## Exercise objective
Using the text about the Woodford Square rally below, explain in one to three sentences which reports lead the writer to say that the gathering, if they are even marginally true, was "thoughtless, disruptive and disrespectful to the wider community".

## Reading text
--- START ---

Blame it on my mood of melancholy this past fortnight but I’ve decided to depart from the usual joie de vivre of this space for today and focus on more serious matters.

In the past couple weeks, apart from mourning the deaths of people close to me, I’ve been disturbed in particular by two events. One was the impotent performance by our Soca Warriors against the USA in Chicago, and the other the circus staged at Woodford Square last Friday.

On the latter, if there’s one thing I hate most is anyone taking me for a jackass, or pissing down my back and telling me that it’s raining. Last Friday I got the distinct impression that this was what was foisted on the national community.

In the first place, who/what is The Friends of Woodford Square, the entity purportedly given permission by the Port-of-Spain Mayor to stage a rally in support of the prime minister.

Correct me if I’m wrong, but the Opposition Chief Whip’s motion was from inception and intent, futile, mischievous, vexatious and without merit, a matter strictly the business of Parliament, with Mr Manning needing no help from either colleagues of the Lower House, or “friends” of any ilk.

If reports are even marginally true, the gathering in the Square, if anything, was thoughtless, disruptive and disrespectful to the wider community.

Yes, there is a “wider community” beyond the PNM.

These reports included Cepep employees being forced to wear red t-shirts and come to the Square, under the threat of no pay and even dismissal; the disruption of the nation’s public transportation system, causing undue hardship to commuters, especially children; and, worse of all, schoolchildren being deprived of their School Feeding Programme meals, the food given to big, hard back sheep in the Square, with the children getting a muffin and pack of peanuts.

If there’s even the slightest modicum of truth in these allegations, I say shame on The Friends of Woodford Square, and all who contributed to the counter-productive actions of last Friday.

The most curious thing about last Friday is that neither Mayor, acting police commissioner, PNM officials, PTSC bus drivers, Mr Manning or Square denizens know who organised the rally of so-called support.

--- END ---

## Provided records
--- START ---

# Approximate values from a learned model for real and hypothetical materials

| Crystal | Symmetry | Functional | Remark | Predicted VBM–CBM gap [eV] |
|---|---|---|---|---|
| YInSi4As5N5 | I4/mcm | ML-r2SCAN meta-GGA | - | 0.42 |
| InSbSeS2 | R-3m | ML-r2SCAN meta-GGA | - | 0.81 |
| Be3Ir2Mg4 | Cmmm | ML-r2SCAN meta-GGA | - | 0.00 |
| Mg15BAsS15 | R3m | ML-r²SCANh | - | 2.69 |
| Cu2PO4F | C2/c | ML-r2SCAN meta-GGA | - | 1.24 |
| Ga6IrPtBa2 | R-3m | ML-r2SCAN meta-GGA | - | 0.00 |
| Pd9Ge2Bi | P4/mmm | ML-r2SCAN meta-GGA | - | 0.00 |
| WRuO5 | Cc | ML-r²SCAN+rVV10 | - | 0.05 |
| Dy15AlNi2Te3Pb6 | Pm | ML-r2SCAN meta-GGA | 4f levels left out | 0.00 |
| CuNi5Sc6 | Cmmm | ML-r2SCAN meta-GGA | - | 0.00 |
| Mg9Bi2Au3F9 | C2221 | ML-r²SCAN+rVV10 | - | 0.00 |
| MoBiCuO5 | Cmcm | ML-r2SCAN meta-GGA | - | 0.87 |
Crystal; Space group; System; Theory; Remark; (-1/0) thermodynamic transition level above the valence band edge [eV]
Al4(P2S6)3; C2, monoclinic; Br substituting for S (Br_S); ML-r2SCAN+rVV10 with HSE06 band edges; further charges may be stable; 2.02
KBeInF6; P21/m, monoclinic; Fe substituting for Be (Fe_Be); ML-DD-RSH-CAM; further charges may be stable; 9.34
Rb5EuMo4WO19; P2/m, monoclinic; Ir substituting for Eu (Ir_Eu); ML-r2SCAN with HSE06 band edges; further charges may be stable; 3.06
ordered In0.75Al0.25P; P-43m, cubic; Zn substituting for In (Zn_In); ML-r2SCAN+rVV10 with HSE06 band edges; further charges may be stable; 0.07
magnesium metagermanate; C2/c, monoclinic; N substituting for O (N_O); ML-r2SCAN with HSE06 band edges; further charges may be stable; 2.17
Zn2AlPN4; C2/c, monoclinic; N-on-Al antisite defect (N_Al); ML-HSE06; further charges may be stable; 2.10
Nb2S9; P-1, triclinic; N substituting for S (N_S); ML-r2SCAN+rVV10 with HSE06 band edges; further charges may be stable; 0.93
BaGa2Si3O10; P21/m, monoclinic; C substituting for O (C_O); ML-r2SCAN with HSE06 band edges; further charges may be stable; 3.50
Ca(PF6)F; P-1, triclinic; S substituting for F (S_F); ML-HSE06; further charges may be stable; 5.34
Sr4O3F2; R-3m, rhombohedral; F vacancy (V_F); ML-r2SCAN with HSE06 band edges; further charges may be stable; 4.64
Bi2SnO5; Cmc21, orthorhombic; Sn vacancy (V_Sn); ML-r2SCAN with HSE06 band edges; further charges may be stable; 1.28
CAS2; P-1, triclinic; La substituting for Ca (La_Ca); ML-HSE06; further charges may be stable; 6.43
Sr4Nb2O9; P63/m, hexagonal; Ti substituting for Nb (Ti_Nb); ML-HSE06; further charges may be stable; 1.33
AgZn2GaS4; I-42m, tetragonal; Ga vacancy (V_Ga); ML-HSE06; further charges may be stable; 1.14
Sr4AlNbO8; P21/c, monoclinic; Li substituting for Sr (Li_Sr); ML-HSE06; further charges may be stable; 0.84
gallium arsenate; P3121, trigonal; C substituting for As (C_As); ML-DD-RSH-CAM; further charges may be stable; 4.22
At the ML-DFT (r2SCAN) level, the Mg3UN4 (010) surface [No. 65] shows an estimated gap at face of 1.2 eV.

Learned estimates of DFT results for possibly hypothetical materials

| Formula | Symmetry | Method | Electron band mass [m_e] |
|---|---|---|---|
| orthorhombic Rb5AsS4F2 | No. 38 | ML-r²SCAN+rVV10 | 1.20 |
| hexagonal ReBe3H7 | No. 194 | ML-r²SCAN | 0.88 |
| monoclinic P9H14O6 | No. 4 | ML-r²SCAN+rVV10 | 5.9 |
| C13H24OS2 | P21 | ML-r²SCAN+rVV10 | 5.5 |
| orthorhombic ZnCd2Te3 | No. 62 | ML-r²SCAN+rVV10 | 0.121 |
| orthorhombic C2H3N5O2 | No. 19 | ML-r²SCAN+rVV10 | 12.5 |
| FrNaGeF6 | P312 | ML-r²SCAN | 0.59 |
| monoclinic Pb2Ru2Sn18K4O41F10 | No. 9 | ML-r²SCAN+rVV10 | 0.97 |
| monoclinic Cu2CeCsCl8 | No. 12 | ML-r²SCAN+U+rVV10 | 8.1 |
| monoclinic InLiI4 | No. 14 | ML-r²SCAN+rVV10 | 1.19 |
| monoclinic Sn2HfO6 | No. 7 | ML-r²SCAN | 0.35 |
| Cs2Rb3KBr6 | C2/m | ML-r²SCAN+rVV10 | 0.38 |
| trigonal AgLi4Br5 | No. 156 | ML-r²SCAN | 0.47 |
| tetragonal Na7PN4 | No. 137 | ML-r²SCAN | 0.35 |
| IrBrCl6 | P3 | ML-r²SCAN+rVV10 | 8.6 |
| orthorhombic MgSe2O6Br2 | No. 50 | ML-r²SCAN+rVV10 | 1.11 |
| monoclinic ZnMg2S3 | No. 9 | ML-r²SCAN+rVV10 | 0.266 |
| triclinic SnCs2Ge2S6 | No. 2 | ML-HSE06 with spin-orbit coupling where it matters | 0.97 |
| monoclinic CdDyB5O10 | No. 14 | ML-r²SCAN | 0.70 |
| monoclinic ErLi5O4 | No. 12 | ML-r²SCAN | 0.76 |
| KAg2RhF6 | R-3 | ML-r²SCAN | 0.79 |
| triclinic C18H16FNO2S2 | No. 2 | ML-r²SCAN+rVV10 | 6.9 |
| monoclinic GdICl4 | No. 15 | ML-r²SCAN+rVV10 | 4.7 |
| monoclinic LiH2F2 | No. 12 | ML-r²SCAN+U+rVV10 | 0.87 |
Estimates, from a fitted model

For each compound: ML-estimated static dielectric constant; ML-estimated atomic volume [Å³ per atom]; ML-estimated total thermal conductivity [W/(m K)]; ML-estimated melting point [kelvin]; ML-estimated band gap [eV]
MgTa2PtO8 [#13] is 16.5 11.31 3.78 1838 2.78
Sr5CrCo2Ge4O18 is 9.7 14.85 1.79 1622 2.59
RbP4N7 is 9.7 11.89 9.9 1398 4.74
Na2La2Zr3O10 is 32.2 13.96 2.28 2239 4.98
Li6Be3Ir2Cl18 is 5.4 20.3 1.16 711 3.08
Sc0.2In0.8BiO3 is 51 14.05 1.38 1481 3.08
PbTi0.48Sn0.52O3 is 806 13.11 2.44 1523 3.20
Sm0.92Tm0.08NbO4 is 19.1 12.86 2.50 2011 4.79
Eu3Sb4H3O13 is 13.2 13.58 2.47 1103 2.67
Ba3Zr2B4O13 is 12.6 13.27 2.86 1824 5.18
Ba6Mn11F34 is 8.5 15.16 1.87 1232 6.54
BaY4Sb2O12 is 16.4 13.46 1.99 2194 4.80
Cd2HS5As [#2] is 10.6 21.6 1.07 830 2.56
YbHfNbO6 is 22.7 12.04 3.11 2322 4.07
Ca2CuSO6 is 8.8 12.47 2.87 1456 2.94
Br6GeO4(SeO4) is 6.1 21.5 1.26 425 2.58
AlCoSe2 [#122] is 12.1 20.8 4.31 1374 1.28
Cl3InO9 is 6.8 15.16 1.79 474 6.18
Pb0.71Sn0.29Te is 453 32.7 1.79 1129 0.11
Ca2PrTaO6 is 28.3 13.64 1.99 2483 4.44
CsNb3O8 is 38.7 15.63 1.71 1739 3.59
Ba1.8Ni0.2NbInLa0.036O6.05 is 26.2 14.04 2.34 2147 3.13
ZnPdSO6 is 9.1 11.53 4.09 974 2.21
Ca2RbIO6 is 9.7 15.47 1.95 1631 3.69
CeCoO3 is 22.4 11.81 4.87 1812 1.84
NaAuSe2O8 is 6.8 14.39 2.34 653 2.60
PbGe0.3Ti0.7O3 is 153 13.13 1.43 1262 3.81
Ca4Tb3YO10 is 18.5 14.50 1.58 2234 5.34
Ba5Nb2P2O15 is 13.9 15.72 1.54 1818 4.12
Sn0.5PbSi0.5O3 [#99] is 106 13.74 2.16 1347 3.36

Predictions of a model fitted to DFT

Crystal; Space group; Case; Theory; Remark; Result
Sc2InN3; C2/m; -; ML-r2SCAN meta-GGA; -; bulk modulus B0 203 GPa
ErAu₂ contact on ZnO(000-1); -; -; ML-r2SCAN with HSE06 band edges; "this method failed a lab check; 4f levels left out"; n-type barrier height 0.13 eV
CCr₂Cu (11-28) surface; P6₃/mmc, #194; -; an ML model of the study of adsorption in HSE06+D4 (starting from r2SCAN+rVV10's structures); -; HSE06+D4 adsorption energy of oxygen -1.24 eV
Co4In; Cmcm; -; ML-r2SCAN meta-GGA; -; predicted bandgap energy 0.00 eV
Ag(100)/monolayer h-BN contact; -; -; ML-r2SCAN+rVV10; -; work per unit area to rigidly separate the interface 0.39 J/m2
Ga5Al(BO3)6; P-3; Ga on O's site; ML-r2SCAN with HSE06 band edges; further charges may be stable; (0/−1) acceptor level above the valence band 4.78 eV
F₁₀SrTe₂; C2/c, #15; Br-for-Te substitution, growth conditions giving the lowest defect formation energy; ML-r2SCAN+rVV10 with HSE06 band edges; further charges may be stable; defect formation energy at mid-gap 1.62 eV
Bi₂STe₂; R-3m, #166; S antisite on the Bi site; ML-DD-RSH-CAM; further charges may be stable; (0/−1) acceptor level above the valence band 0.34 eV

Neural-network predictions for real and hypothetical materials

NaSbO3/SrHfO3 grown on SrSnO3(001)
functional: an ML model of a dielectric-dependent hybrid + SOC
remark: this method failed a lab check
Ec(SrHfO3) - Ec(NaSbO3): 3.7 eV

Q: What does ML-r2SCAN with spin–orbit coupling give for Se44H22F4Cl4 (P-1, #2)?
A: The spin-orbit-induced spin splitting in the conduction band is 0.0 meV.

Q: What does ML-r2SCAN with spin–orbit coupling give for AlBeRbO3 (P2_1/m, #11)?
A: The spin-orbit-induced spin splitting in the conduction band is 0.0 meV.

Q: What does ML-r2SCAN with spin–orbit coupling give for CsY3Hf2O9 (R-3m)?
A: The spin-orbit-induced spin splitting in the conduction band is 0.0 meV.

Q: What does ML-r2SCAN with spin–orbit coupling give for Ba3Y4O9 (R-3m)?
A: The spin-orbit-induced spin splitting in the conduction band is 0.0 meV.

Task: estimate the ML-r2SCAN with spin–orbit coupling result for Ca2CeTiO6 (C2/m).
Answer: spin-orbit-induced spin splitting in the conduction band 0.0 meV

Q: What does ML-r2SCAN with spin–orbit coupling give for Fr3TeSe3F3 (R3, #146)?
A: The spin-orbit-induced spin splitting in the conduction band is 1.7 meV.

Q: What does ML-r2SCAN with spin–orbit coupling give for ZrMgN2 (P3m1, #156)?
A: The spin-orbit-induced spin splitting in the conduction band is 0.1 meV.

Task: estimate the ML-r2SCAN with spin–orbit coupling result for Cs2Cu2ThSe4 (C2/m).
Answer: spin-orbit-induced spin splitting in the conduction band 0.0 meV

Task: estimate the ML-r2SCAN with spin–orbit coupling result for Ni4BH9BrNO3 (P-1, #2).
Answer: spin-orbit-induced spin splitting in the conduction band 0.0 meV

Task: estimate the ML-r2SCAN with spin–orbit coupling result for Au2TlRbS2 (Amm2, #38).
Answer: spin-orbit-induced spin splitting in the conduction band 137.0 meV

Q: What does ML-r2SCAN with spin–orbit coupling give for Sc3YAc4Te9S3 (I222, #23)?
A: The spin-orbit-induced spin splitting in the conduction band is 0.1 meV.

Q: What does ML-r2SCAN with spin–orbit coupling give for NH4BaBr3 (P2_1, #4)?
A: The spin-orbit-induced spin splitting in the conduction band is 0.0 meV.

Task: estimate the ML-r2SCAN with spin–orbit coupling result for BeBaSi2S6 (I4/mcm, #140).
Answer: spin-orbit-induced spin splitting in the conduction band 0.0 meV

Q: What does ML-r2SCAN with spin–orbit coupling give for SnNO4 (Pm-3, #200)?
A: The spin-orbit-induced spin splitting in the conduction band is 0.0 meV.

Task: estimate the ML-r2SCAN with spin–orbit coupling result for K2CuRbS2 (C2/m, #12).
Answer: spin-orbit-induced spin splitting in the conduction band 0.0 meV

Task: estimate the ML-r2SCAN with spin–orbit coupling result for GaGeB4CO12 (Amm2).
Answer: spin-orbit-induced spin splitting in the conduction band 0.0 meV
Task: estimate the ML-r2SCAN+rVV10 result for amorphous Te42Si32La26 oxide (remark: a learned potential made the glass).
Answer: mean coordination of the cations 4.9

Q: What does ML-r2SCAN+rVV10 give for a-Sn15.1In7.2W5.2Si5.2O67.2 (remark: a learned potential made the glass)?
A: The mean coordination of the cations is 5.4.

Q: What does ML-r2SCAN+rVV10 give for amorphous B56Zr44 oxynitride with 45% N (remark: a learned potential made the glass)?
A: The mean coordination of the cations is 4.5.

Task: estimate the ML-r2SCAN+rVV10 result for amorphous Si₀.₅₉Al₀.₄₁O₀.₄₂₉N₀.₉₁₁ (remark: a learned potential made the glass).
Answer: mean coordination of the cations 4.1

Q: What does ML-r2SCAN+rVV10 give for a-Hf19.1Zr7.3Al6.6La1.7O65.3 (remark: a learned potential made the glass)?
A: The mean coordination of the cations is 6.2.

Task: estimate the ML-r2SCAN+rVV10 result for amorphous Ta62Al31W7 oxide (remark: a learned potential made the glass).
Answer: mean coordination of the cations 5.2

Q: What does ML-r2SCAN+rVV10 give for a-Ti26.9Nb5.5O67.6 (remark: a learned potential made the glass)?
A: The mean coordination of the cations is 5.7.

Task: estimate the ML-r2SCAN+rVV10 result for a-Ga11.2Zn10.4Sn9.6In8.8O59.8 (remark: a learned potential made the glass).
Answer: mean coordination of the cations 5.1

Q: What does ML-r2SCAN+rVV10 give for a-Si11.5Al10.8Zr9.3Bi4.3O64.2 (remark: a learned potential made the glass)?
A: The mean coordination of the cations is 4.9.

Task: estimate the ML-r2SCAN+rVV10 result for amorphous Zn74Se26 oxide (remark: a learned potential made the glass).
Answer: mean coordination of the cations 4.3

Task: estimate the ML-r2SCAN+rVV10 result for amorphous Fe63Ta37 oxynitride with 20% N (remark: a learned potential made the glass).
Answer: mean coordination of the cations 5.1

Task: estimate the ML-r2SCAN+rVV10 result for a-Zn29.9P10.4Zr1.2O58.4 (remark: a learned potential made the glass).
Answer: mean coordination of the cations 4.3

Q: What does ML-r2SCAN+rVV10 give for a-Pb19.9Zr18.7Ba2O59.3 (remark: a learned potential made the glass)?
A: The mean coordination of the cations is 5.2.

Task: estimate the ML-r2SCAN+rVV10 result for a-Zn24.1W7.4Hf7.4O61.1 (remark: a learned potential made the glass).
Answer: mean coordination of the cations 4.9

Task: estimate the ML-r2SCAN+rVV10 result for amorphous Hf69Al17Mg14 oxide (remark: a learned potential made the glass).
Answer: mean coordination of the cations 5.9

Task: estimate the ML-r2SCAN+rVV10 result for amorphous Ge56Si18Al16Zn10 oxide (remark: a learned potential made the glass).
Answer: mean coordination of the cations 4.2

Task: estimate the ML-r2SCAN+rVV10 result for a-Si18Te15.3O66.7 (remark: a learned potential made the glass).
Answer: mean coordination of the cations 4.0

Q: What does ML-r2SCAN+rVV10 give for a-Nb-Ge-Ta-O (cation ratio Nb:Ge:Ta = 59:26:15) (remark: a learned potential made the glass)?
A: The mean coordination of the cations is 5.2.

Q: What does ML-r2SCAN+rVV10 give for amorphous Ga45Si37W18 oxide (remark: a learned potential made the glass)?
A: The mean coordination of the cations is 4.3.

Q: What does ML-r2SCAN+rVV10 give for a-Ga22.4Ta12.6O65 (remark: a learned potential made the glass)?
A: The mean coordination of the cations is 4.9.

Q: What does ML-r2SCAN+rVV10 give for a-W20.5In7.2O72.3 (remark: a learned potential made the glass)?
A: The mean coordination of the cations is 5.2.

Task: estimate the ML-r2SCAN+rVV10 result for amorphous Zr59La41 oxynitride with 42% N (remark: a learned potential made the glass).
Answer: mean coordination of the cations 5.9

Q: What does ML-r2SCAN+rVV10 give for amorphous Al58Si20B16Ti6 oxide (remark: a learned potential made the glass)?
A: The mean coordination of the cations is 4.3.

Task: estimate the ML-r2SCAN+rVV10 result for a-Bi15.5Ta11.3W5.5O67.8 (remark: a learned potential made the glass).
Answer: mean coordination of the cations 5.6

CaNi2Rh2 [I4/mmm]; ML-r²SCAN; real part of the dielectric constant at a wavelength of 633 nm -8.3
Sb8Ti7V16Y [P-31m]; ML-r²SCAN; real part of the dielectric constant at a wavelength of 633 nm 5.0
Fe3Ga2Mg2 [C2/m]; ML-r²SCAN; real part of the dielectric constant at a wavelength of 633 nm -1.9
CoCu2Ta [P4mm]; ML-r²SCAN; real part of the dielectric constant at a wavelength of 633 nm 2.4
AlCFeMn2 [P4/mmm]; ML-r²SCAN; real part of the dielectric constant at a wavelength of 633 nm 3.8
BiGe4Mg3 [C2/m]; ML-r²SCAN; real part of the dielectric constant at a wavelength of 633 nm 0.3
Ca2Ir3ZnSb4 [P-4m2]; ML-r²SCAN; real part of the dielectric constant at a wavelength of 633 nm -2.4
Ge2Pd4Sn2Sr3 [P-3m1]; ML-r²SCAN; real part of the dielectric constant at a wavelength of 633 nm -5.9
F7Ga2Sr3 [R-3m]; ML-r²SCAN; real part of the dielectric constant at a wavelength of 633 nm 2.2
Au2Ga3Rh [C2/m]; ML-r²SCAN; real part of the dielectric constant at a wavelength of 633 nm -7.6
Pt2TiV2 [Pmmn]; ML-r²SCAN; real part of the dielectric constant at a wavelength of 633 nm 3.4
Hf4La3Sb4 [Immm]; ML-r²SCAN; real part of the dielectric constant at a wavelength of 633 nm 3.8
formula, symmetry, case, method, remark, result
YPO4, P-4m2, -, ML-r²SCAN, -, high-frequency dielectric constant ε∞ (r2SCAN) 3.13
Be2N, "Pbcn, No. 60", (1 1 1) slab, ML-r²SCAN, -, oxygen adsorption energy calculated with the r²SCAN functional -1.91 eV
"HfMo2 on Si(110), with segregated Sc", -, -, ML-r²SCAN, -, γ_int -0.12 J/m^2
Y2MgMoO6, "Pmmn, No. 59", Ti_Y center, ML-r2SCAN with HSE06 band edges, further charges may be stable, E(+/0) - E_VBM 1.48 eV
Ba(O2)2, P3m1, -, ML-r2SCAN+rVV10, -, effective mass of electrons 6.6 m_e
Zr4N, "Cmce, No. 64", (0 1 0) slab, ML-r²SCAN, -, hydrogen adsorption energy calculated with the r²SCAN functional -1.13 eV
"amorphous SiO2/HfO2 with a mixed-oxide dipole layer (75% Rb, 25% Be)", -, -, ML-r²SCAN, a learned potential made the glass; this method failed a lab check; the HfO2 is largely crystalline, shift in threshold voltage -1.804 V
Ru (0001)/ML α-In2Se3 (octahedral In down), -, -, ML-r2SCAN+rVV10 with HSE06 band edges, this method failed a lab check, Schottky barrier height for electrons -0.34 eV
TiTaGeC, P63mc, (10-10) surface, ML-r²SCAN, -, E_surf 1.84 J/m^2
InP/AlAs0.375Sb0.625 on Al0.4375Ga0.5625As0.625Sb0.375(110), -, -, ML-HSE06 with spin–orbit coupling, this method failed a lab check, band offset CBM(AlAs0.375Sb0.625) − CBM(InP) 0.40 eV
Ni6Sn5, R3m, -, ML-r²SCAN, without LO-TO splitting, top zone-centre optical mode 265 1/cm
Ca2LaTi3N6, "Pmmn, No. 59", -, ML-r²SCAN, -, predicted band-gap energy 0.00 eV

ML estimates (not first-principles results):

We ran ML-r2SCAN meta-GGA on a dilute Mg solute in Hf in P6/mmm and found that its solution energy referenced to the solute's elemental chemical potential is 0.4 eV. When monoclinic Cu9Nb3Sc3C2NO6 in C2 is calculated with ML-r2SCAN meta-GGA, the predicted bandgap energy is 0.0 eV. We ran an ML model of the study of adsorption in HSE06+D4 (starting from r2SCAN+rVV10's structures) on the (112) surface of NiRh5Zn6 in Immm and found that its H adsorption energy (HSE06+D4) is -0.8 eV. We ran ML-r2SCAN, quasi-harmonic to first order on hexagonal AlAg5 in P-62m and found that its direction-averaged linear expansion coefficient αL(300 K) computed with the r2SCAN functional is 21 10⁻⁶/K. We ran ML-r2SCAN+U on triclinic C16H15NO3S in P-1 and found that its CBM effective mass is 8 m0. We ran ML-r2SCAN+rVV10 on triclinic Ag6GaAt3S9I4 in P-1 and found that its CBM effective mass is 1.0 m0. When Cu2ZrIn in P63/mmc is calculated with ML-r2SCAN meta-GGA, the plasma frequency ωp is 3.6 eV. When a neutral missing Cu atom (v_Cu) in tetragonal Rh5Cu5Sc8Sr2 in I4cm (copper-rich environment) is calculated with ML-r2SCAN meta-GGA, the energy of formation is 0.6 eV. When a dilute Nb solute in hexagonal Ti in P63/mmc is calculated with ML-r2SCAN meta-GGA, the solution energy referenced to the solute's elemental chemical potential is 0.4 eV. When Fm-3m NdTe(100) on Fm-3m K2Te(111) is calculated with ML-r2SCAN+rVV10 with HSE06 band edges (remark: this method failed a lab check; 4f levels left out), the n-type Schottky barrier is 0.4 eV. We ran ML-HSE06 hybrid DFT on orthorhombic Al4SrO7 in Pnma and found that its predicted bandgap energy is 5.8 eV. When Rh and B on each other's sites in NiB8Ir8Rh7 in P4/mmm (charge: 0) is calculated with ML-r2SCAN meta-GGA, the site-exchange energy for two neighboring atoms is 2.0 eV.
# Approximate values from a learned model for known or invented materials (not calculations)

formula	symmetry	theory	remark	result
Mn2 Sc1 Si2	Pbcm, No. 57	ML-r2SCAN meta-GGA	-	shear modulus 92 GPa
amorphous 74.6SiO2–17.3BaO–5.4Al2O3–2.7P2O5 (mol%)	-	ML-r2SCAN+rVV10	a learned potential made the glass	density (d) 2.93 g/cm3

crystal & space group & system & method & median free path (heat carriers) [nm] \\
\hline
Cs2Gd6N2S7 & C2/m & at 300 K & ML-r²SCAN+rVV10 & 23.4 \\
NaTiO$_{5}$N & P2$_{1}$/c, No. 14 & at 300 K & ML-r2SCAN & 3.7 \\
K2S & Fm-3m & at 300 K & ML-r²SCAN+rVV10 & 22.8 \\
Mo$_{3}$In$_{2}$O$_{12}$ & C2/c, No. 15 & at 300 K & ML-r2SCAN & 12.9 \\
Cu$_{3}$Sr$_{2}$O$_{5}$ & Cmmm, No. 65 & at 300 K & ML-r2SCAN & 19.2 \\
Al$_{2}$BaO$_{4}$ & Cmcm, No. 63 & at 300 K & ML-r2SCAN & 11.0 \\
V$_{2}$O$_{5}$ & P2$_{1}$2$_{1}$2$_{1}$, No. 19 & at 300 K & ML-r2SCAN & 10.1 \\
MgNa$_{2}$F$_{4}$ & Pbam, No. 55 & at 300 K & ML-r2SCAN & 6.4 \\
CdAg$_{2}$GeS$_{4}$ & Pna2$_{1}$, No. 33 & at 300 K & ML-r2SCAN & 18.6 \\
Cs4CdP2 & R-3m & at 300 K & ML-r²SCAN+rVV10 & 14.1 \\
Ga$_{2}$AsIrSe$_{3}$ & P6$_{3}$/mmc, No. 194 & at 300 K & ML-r²SCAN+rVV10 & 113 \\
MgTe$_{6}$O$_{13}$ & R$\bar{3}$, No. 148 & at 300 K & ML-r2SCAN & 35.0 \\
PuRb$_{2}$Cl$_{6}$ & Fm$\bar{3}$m, No. 225 & at 300 K & ML-r²SCAN+rVV10 & 4.1 \\
Al$_{2}$AgLiTe$_{4}$ & I$\bar{4}$, No. 82 & at 300 K & ML-r²SCAN+rVV10 & 90 \\
Ni$_{3}$CoRb$_{8}$F$_{24}$ & Fm$\bar{3}$m, No. 225 & at 300 K & ML-r²SCAN+U & 9.0 \\
FeTiB$_{2}$O$_{6}$ & P$\bar{3}$1c, No. 163 & at 300 K & ML-r²SCAN+U & 24.4 \\
RaCa2MgSi2O8 & P-3m1 & at 300 K & ML-r2SCAN & 8.8 \\
HoCsSe$_{2}$ & R$\bar{3}$m, No. 166 & at 300 K & ML-r²SCAN+rVV10 & 18.0 \\
UCaBa$_{2}$O$_{6}$ & Fm$\bar{3}$m, No. 225 & at 300 K & ML-r2SCAN & 2.69 \\
Al(SeO3)F & P21/c & at 300 K & ML-r2SCAN & 50 \\
NaFeC$_{2}$O$_{6}$ & R$\bar{3}$, No. 148 & at 300 K & ML-r²SCAN+U & 15.6 \\
RbCs$_{5}$H$_{6}$ & C2/m, No. 12 & at 300 K & ML-r2SCAN & 17.5 \\
Li3Fe2CrO6 & P-1 & at 300 K & ML-r²SCAN+U & 28.4 \\
Ag$_{2}$MgGe$_{2}$Se$_{3}$SO$_{4}$ & P$\bar{1}$, No. 2 & at 300 K & ML-r2SCAN & 3.41 \\
Na$_{2}$B$_{10}$H$_{10}$ & P6$_{4}$22, No. 181 & at 300 K & ML-r2SCAN & 11.1 \\
ZnMg$_{2}$SrF$_{8}$ & P$\bar{1}$, No. 2 & at 300 K & ML-r2SCAN & 6.7 \\
NbCrRa$_{2}$O$_{6}$ & P6$_{3}$/mmc, No. 194 & at 300 K & ML-r²SCAN+U & 67 \\
CuSrF$_{6}$ & P$\bar{1}$, No. 2 & at 300 K & ML-r2SCAN & 5.0 \\
CrRb$_{3}$Cl$_{6}$ & P$\bar{3}$1c, No. 163 & at 300 K & ML-r²SCAN+U & 14.4 \\
Am$_3$AuO$_6$ & P$\bar{1}$ & at 300 K & ML-r2SCAN & 40 \\
SnPdBaO$_{6}$ & P312, No. 149 & at 300 K & ML-r2SCAN & 21.0 \\
Y$_{5}$Ga$_{3}$O$_{12}$ & I2$_{1}$2$_{1}$2$_{1}$, No. 24 & at 300 K & ML-r2SCAN & 97 \\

--- END ---

## Output
The reports said that Cepep employees were forced to wear red t-shirts and come to the Square under the threat of no pay and even dismissal. They also said that the nation's public transportation system was disrupted, causing undue hardship to commuters, especially children. Finally, schoolchildren were reportedly deprived of their School Feeding Programme meals, which were given to people in the Square, while the children got a muffin and a pack of peanuts.